Functional C#

Part I of the series Fun with Functional C#.
March 15, 2016

With the introduction of LINQ in C#3, Erik Meijer and co. rebranded monads and presented them to a huge audience, and I think the way they did it was a brilliant piece of programming language UX design.

Apparently, before Erik Meijer joined the team working on LINQ, their goal was just to reduce the impedance mismatch between SQL databases and C#. So the solution they came up with was to let developers query SQL databases by writing SQL queries directly within C#- basically a language-level ORM.

I guess someone must have pointed out, wait a minute, there’s also the same impedance mismatch when you’re interacting with XML data- why are we limiting ourselves to relational databases?

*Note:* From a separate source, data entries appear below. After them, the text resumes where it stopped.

N 9.244 0.397 2.788
N 2.824 2.819 2.819
N 7.646 2.811 2.813
N 4.41 5.23 2.817
N 9.231 5.225 2.816
N 2.821 7.644 2.817
N 7.642 7.639 2.815
N 2.002 0.408 4.405
N 6.824 0.407 4.408
N 0.41 2.822 4.406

And then Erik Meijer came along1 and said, query comprehension can be represented as a monad, so we can do all these things, and make it work for in-memory objects too, and reactive streams, and any queryable we can think of!

Now Pandora’s Monad2 is open, the M-word is floating around the hallways and people are getting into heated discussions about the Yoneda Lemma and the co-Yoneda lemma. Your coworkers are saying, look at Haskell, these problems have been solved in a general way for years!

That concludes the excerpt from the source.